THE PROBLEM>
Below are the records; copy each line in which "angle" can be found.

EXCERPTED DATA>
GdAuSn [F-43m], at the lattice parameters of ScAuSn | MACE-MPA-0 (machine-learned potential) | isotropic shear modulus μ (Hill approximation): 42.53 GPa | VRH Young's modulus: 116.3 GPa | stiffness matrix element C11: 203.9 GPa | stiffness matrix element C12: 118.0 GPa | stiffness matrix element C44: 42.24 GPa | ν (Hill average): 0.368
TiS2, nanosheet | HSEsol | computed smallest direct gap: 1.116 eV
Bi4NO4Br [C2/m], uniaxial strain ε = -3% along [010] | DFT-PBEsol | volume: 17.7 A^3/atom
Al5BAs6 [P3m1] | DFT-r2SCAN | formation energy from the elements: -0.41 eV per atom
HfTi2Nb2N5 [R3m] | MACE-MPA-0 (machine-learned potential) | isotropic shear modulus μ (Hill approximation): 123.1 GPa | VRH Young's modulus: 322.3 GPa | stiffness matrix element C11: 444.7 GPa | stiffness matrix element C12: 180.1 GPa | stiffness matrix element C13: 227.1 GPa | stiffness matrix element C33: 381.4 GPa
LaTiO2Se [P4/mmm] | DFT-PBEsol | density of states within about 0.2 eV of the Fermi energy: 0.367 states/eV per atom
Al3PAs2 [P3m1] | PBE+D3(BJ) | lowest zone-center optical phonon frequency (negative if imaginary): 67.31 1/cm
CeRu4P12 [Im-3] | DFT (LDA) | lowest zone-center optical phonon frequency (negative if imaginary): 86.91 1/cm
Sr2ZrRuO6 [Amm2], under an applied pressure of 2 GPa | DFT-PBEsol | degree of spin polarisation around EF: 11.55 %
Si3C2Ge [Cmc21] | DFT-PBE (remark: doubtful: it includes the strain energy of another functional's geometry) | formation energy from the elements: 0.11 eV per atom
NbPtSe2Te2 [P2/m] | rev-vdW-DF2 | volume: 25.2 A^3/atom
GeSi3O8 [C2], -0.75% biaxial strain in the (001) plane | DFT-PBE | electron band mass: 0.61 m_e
--
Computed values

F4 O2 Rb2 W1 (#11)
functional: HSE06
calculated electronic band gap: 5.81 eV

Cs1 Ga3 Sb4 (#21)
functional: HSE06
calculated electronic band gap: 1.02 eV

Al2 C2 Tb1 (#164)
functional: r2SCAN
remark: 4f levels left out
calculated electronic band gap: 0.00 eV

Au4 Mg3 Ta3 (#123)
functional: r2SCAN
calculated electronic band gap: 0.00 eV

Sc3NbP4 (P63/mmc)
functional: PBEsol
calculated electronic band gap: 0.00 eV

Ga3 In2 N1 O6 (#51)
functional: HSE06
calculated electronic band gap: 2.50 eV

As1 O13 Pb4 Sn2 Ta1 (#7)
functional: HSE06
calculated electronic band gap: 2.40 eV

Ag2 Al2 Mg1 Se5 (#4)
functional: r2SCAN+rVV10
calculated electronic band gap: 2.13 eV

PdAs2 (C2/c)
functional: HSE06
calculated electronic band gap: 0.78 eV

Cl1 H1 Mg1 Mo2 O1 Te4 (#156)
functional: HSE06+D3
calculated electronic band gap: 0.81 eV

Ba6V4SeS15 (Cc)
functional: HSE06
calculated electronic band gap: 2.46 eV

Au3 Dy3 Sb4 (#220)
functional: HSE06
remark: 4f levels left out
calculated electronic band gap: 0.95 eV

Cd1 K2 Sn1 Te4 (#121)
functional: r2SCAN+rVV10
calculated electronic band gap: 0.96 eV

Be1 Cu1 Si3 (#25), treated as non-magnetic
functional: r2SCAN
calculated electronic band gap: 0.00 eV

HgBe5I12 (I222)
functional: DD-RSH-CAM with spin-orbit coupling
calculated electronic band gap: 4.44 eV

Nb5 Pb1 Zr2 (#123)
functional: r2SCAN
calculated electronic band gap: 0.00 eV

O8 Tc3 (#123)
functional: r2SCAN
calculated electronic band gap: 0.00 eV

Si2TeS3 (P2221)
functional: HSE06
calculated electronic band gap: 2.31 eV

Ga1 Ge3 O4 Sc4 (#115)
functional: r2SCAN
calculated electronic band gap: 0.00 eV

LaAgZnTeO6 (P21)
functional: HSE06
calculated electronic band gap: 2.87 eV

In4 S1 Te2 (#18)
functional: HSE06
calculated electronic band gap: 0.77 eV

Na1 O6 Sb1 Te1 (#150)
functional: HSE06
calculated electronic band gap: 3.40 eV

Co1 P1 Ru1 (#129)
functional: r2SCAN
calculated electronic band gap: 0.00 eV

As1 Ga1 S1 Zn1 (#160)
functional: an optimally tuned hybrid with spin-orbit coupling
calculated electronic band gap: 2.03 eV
...
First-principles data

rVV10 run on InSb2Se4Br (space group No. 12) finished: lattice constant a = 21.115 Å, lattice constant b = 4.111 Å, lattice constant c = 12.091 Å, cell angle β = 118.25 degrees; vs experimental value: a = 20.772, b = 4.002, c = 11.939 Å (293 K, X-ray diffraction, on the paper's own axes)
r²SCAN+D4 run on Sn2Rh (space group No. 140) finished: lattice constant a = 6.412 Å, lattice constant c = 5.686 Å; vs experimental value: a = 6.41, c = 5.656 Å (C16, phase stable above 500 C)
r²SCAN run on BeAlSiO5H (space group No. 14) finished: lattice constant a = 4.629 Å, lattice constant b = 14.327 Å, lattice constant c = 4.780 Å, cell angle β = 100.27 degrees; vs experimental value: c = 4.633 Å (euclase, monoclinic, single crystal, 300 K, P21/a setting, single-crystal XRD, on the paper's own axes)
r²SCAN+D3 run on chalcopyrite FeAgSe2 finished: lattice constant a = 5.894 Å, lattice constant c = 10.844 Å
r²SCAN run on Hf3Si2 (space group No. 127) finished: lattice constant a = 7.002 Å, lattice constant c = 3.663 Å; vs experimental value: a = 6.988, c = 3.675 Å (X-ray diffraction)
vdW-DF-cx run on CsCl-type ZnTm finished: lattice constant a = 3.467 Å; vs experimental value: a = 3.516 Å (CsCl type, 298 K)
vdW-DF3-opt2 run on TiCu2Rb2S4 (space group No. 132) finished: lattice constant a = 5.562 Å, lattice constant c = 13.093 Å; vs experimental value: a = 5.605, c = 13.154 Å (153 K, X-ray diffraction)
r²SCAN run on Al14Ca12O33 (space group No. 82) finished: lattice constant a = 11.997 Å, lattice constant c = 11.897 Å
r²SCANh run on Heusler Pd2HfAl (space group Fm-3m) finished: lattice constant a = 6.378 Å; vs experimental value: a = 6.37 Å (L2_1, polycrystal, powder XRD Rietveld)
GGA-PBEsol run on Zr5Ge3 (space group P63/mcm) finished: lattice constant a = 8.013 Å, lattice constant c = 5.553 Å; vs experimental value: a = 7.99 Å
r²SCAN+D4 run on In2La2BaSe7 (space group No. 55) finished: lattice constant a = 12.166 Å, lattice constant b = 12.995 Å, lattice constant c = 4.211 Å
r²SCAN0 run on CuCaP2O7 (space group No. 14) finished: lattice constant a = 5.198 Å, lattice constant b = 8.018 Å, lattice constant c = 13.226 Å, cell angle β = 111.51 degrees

EXERCISE OUTPUT>
rVV10 run on InSb2Se4Br (space group No. 12) finished: lattice constant a = 21.115 Å, lattice constant b = 4.111 Å, lattice constant c = 12.091 Å, cell angle β = 118.25 degrees; vs experimental value: a = 20.772, b = 4.002, c = 11.939 Å (293 K, X-ray diffraction, on the paper's own axes)
r²SCAN run on BeAlSiO5H (space group No. 14) finished: lattice constant a = 4.629 Å, lattice constant b = 14.327 Å, lattice constant c = 4.780 Å, cell angle β = 100.27 degrees; vs experimental value: c = 4.633 Å (euclase, monoclinic, single crystal, 300 K, P21/a setting, single-crystal XRD, on the paper's own axes)
r²SCAN0 run on CuCaP2O7 (space group No. 14) finished: lattice constant a = 5.198 Å, lattice constant b = 8.018 Å, lattice constant c = 13.226 Å, cell angle β = 111.51 degrees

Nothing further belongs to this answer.